A few days ago there was a discussion on Wise Bread about whether frugal living was a goal or a tactic. The conclusion was, it is both. I primarily see frugality as a facet and fundamental part of a simple, freer lifestyle. As a result, consumerism is no longer the ideal. Frugal living is its own reward. Frugality is very freeing and fulfilling. I feel I have gained everything worthwhile and lost nothing of true value. It helps to create balance, it allows one to learn what is of true value and it lowers ones environmental impact among other things. These are all results which for me contribute to a more authentic, satisfying and spiritual life experience.
However, I still have friends who cannot quite grasp my choosing to live this simple and frugal lifestyle. The other day a friend suggested I could probably get a job as a cook at a nearby restaurant, without a clue to how incongruous her suggestion was. So, like an idiot I smiled and said, “Yes, I probably could” for lack of a better or thought out response.
Yes, I probably could get that job…or another, but at what cost? Let’s say I worked thirty hours a week. After the cost of taxes and gas alone I might bring home $90 a week, likely less because I’m estimating low. Then deduct the physical toll, the imbalance it would create, the loss of time in which I now garden, can and cook from scratch. I would be right back where I started from; too wiped out to care or have the time and energy to do what I do now. Our cost of living would certainly increase due to the above reasons. Been there, done that so I know what my limits are and what my current efforts are worth. I require balance and the ability to accomplish at my own pace. I have yet to work a job that allowed me that and I’ve worked long enough to know.
My friend doesn’t understand that going back into the workforce would destroy the life I have attained. Sure, a few extra dollars would be more than welcome in my pocket, but like I said, at what cost? No thanks, at least not right now. I value the life I have, the peace I have, the creativity of living life as I do. My life is pretty darn perfect for me. I can step outside and sit under the shade tree and feel so very blessed by my surroundings; the garden of good things we’ve worked hard to produce, the ducks waddling by as they search for bugs in the grass, the flowers we’ve planted in their vast array of color and truly, truly know this is the life I desire. I look around and I look within and feel my life is exactly how I wish it to be and know without a doubt I am not willing to sacrifice the peace and contentment I live in.

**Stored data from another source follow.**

# Learned estimates of DFT results (not simulated directly)

With ML-r2SCAN, we obtain for orthorhombic Ti4C3O (space group No. 65) a room-temperature resistivity of 16.7 μΩ cm.
With ML-r²SCAN, quasi-harmonic to first order, we obtain for orthorhombic Ga3FeSrO7 (space group No. 35) a r²SCAN orientation-averaged coefficient of linear thermal expansion at room temperature of 7.2 ppm/°C.
With ML-r2SCAN, we obtain for Y6TaNiAs4 (space group P-62m) (remark: without LO-TO splitting) an ω_max(Γ) of 230 cm⁻¹.
Calculations on cubic BeCuNb6 (space group No. 200) with ML-r2SCAN yield an elastic shear modulus of 59 GPa.
Calculations on Se in Al at 550 K with ML-r2SCAN yield a free energy change per solute atom on segregation from the bulk to grain boundaries of -0.91 eV.
With ML-r2SCAN, we obtain for tetragonal SnPt14Sb (space group No. 123) a formation enthalpy of -0.12 eV/atom.
With ML-r²SCAN+rVV10, we obtain for a Td-MoTe2 contact to WSi2N4 monolayer an unrelaxed work of adhesion of 0.27 J/m².
Calculations on B6Ir2Pt (space group R-3m) with ML-r2SCAN yield a formation enthalpy of -0.09 eV/atom.
With ML-r2SCAN, we obtain for tetragonal Be10Si3O16 (space group No. 81) a formation enthalpy of -2.94 eV/atom.
Calculations on Ru alloyed with Li (T = 550 K) with ML-r2SCAN yield a free energy change per solute atom on segregation from the bulk to grain boundaries of -0.51 eV.
Calculations on a-(Ga2O3)0.887(SiO2)0.113 with ML-r²SCAN+rVV10 (remark: a learned potential made the glass) yield a Young's modulus of 112 GPa.
With ML-r²SCAN+rVV10, we obtain for P42/mnm MgF2(110) on P4/mmm MnGa(110), fit 3 (remark: this method failed a lab check) a work of interfacial separation of 0.57 J/m².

Machine-learning estimates for real and hypothetical materials (not calculations)

At the ML-HSE06 with spin–orbit coupling level, the Si1−xSnx (x = 0.09375)–Sn1−xGex (x = 0.5) heterointerface on a (001) Si0.9375Sn0.0625 substrate (remark: this method failed a lab check) shows a conduction-band offset (Sn0.5Ge0.5 minus Si0.90625Sn0.09375) of 0.18 eV.
At the ML-HSE06 with spin–orbit coupling level, the GaAs1−xSbx (x = 0.25)–Al0.6875Ga0.3125As0.25Sb0.75 heterointerface on a (110) In0.875Ga0.125P substrate (remark: this method failed a lab check) shows a conduction-band offset (Al0.6875Ga0.3125As0.25Sb0.75 minus GaAs0.75Sb0.25) of 0.44 eV.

Being frugal is challenging at times but it allows such creativity. I thoroughly enjoy making something out of nothing…always have. Whether it be gardening, decorating our home, cooking or crafting, creativity is essential to my well being as is balance and freedom. Being frugal is a necessary choice and facet to our lifestyle that allows me to live a life free from the daily grind of employee obligation that depletes me. Yes, frugal living is its own reward.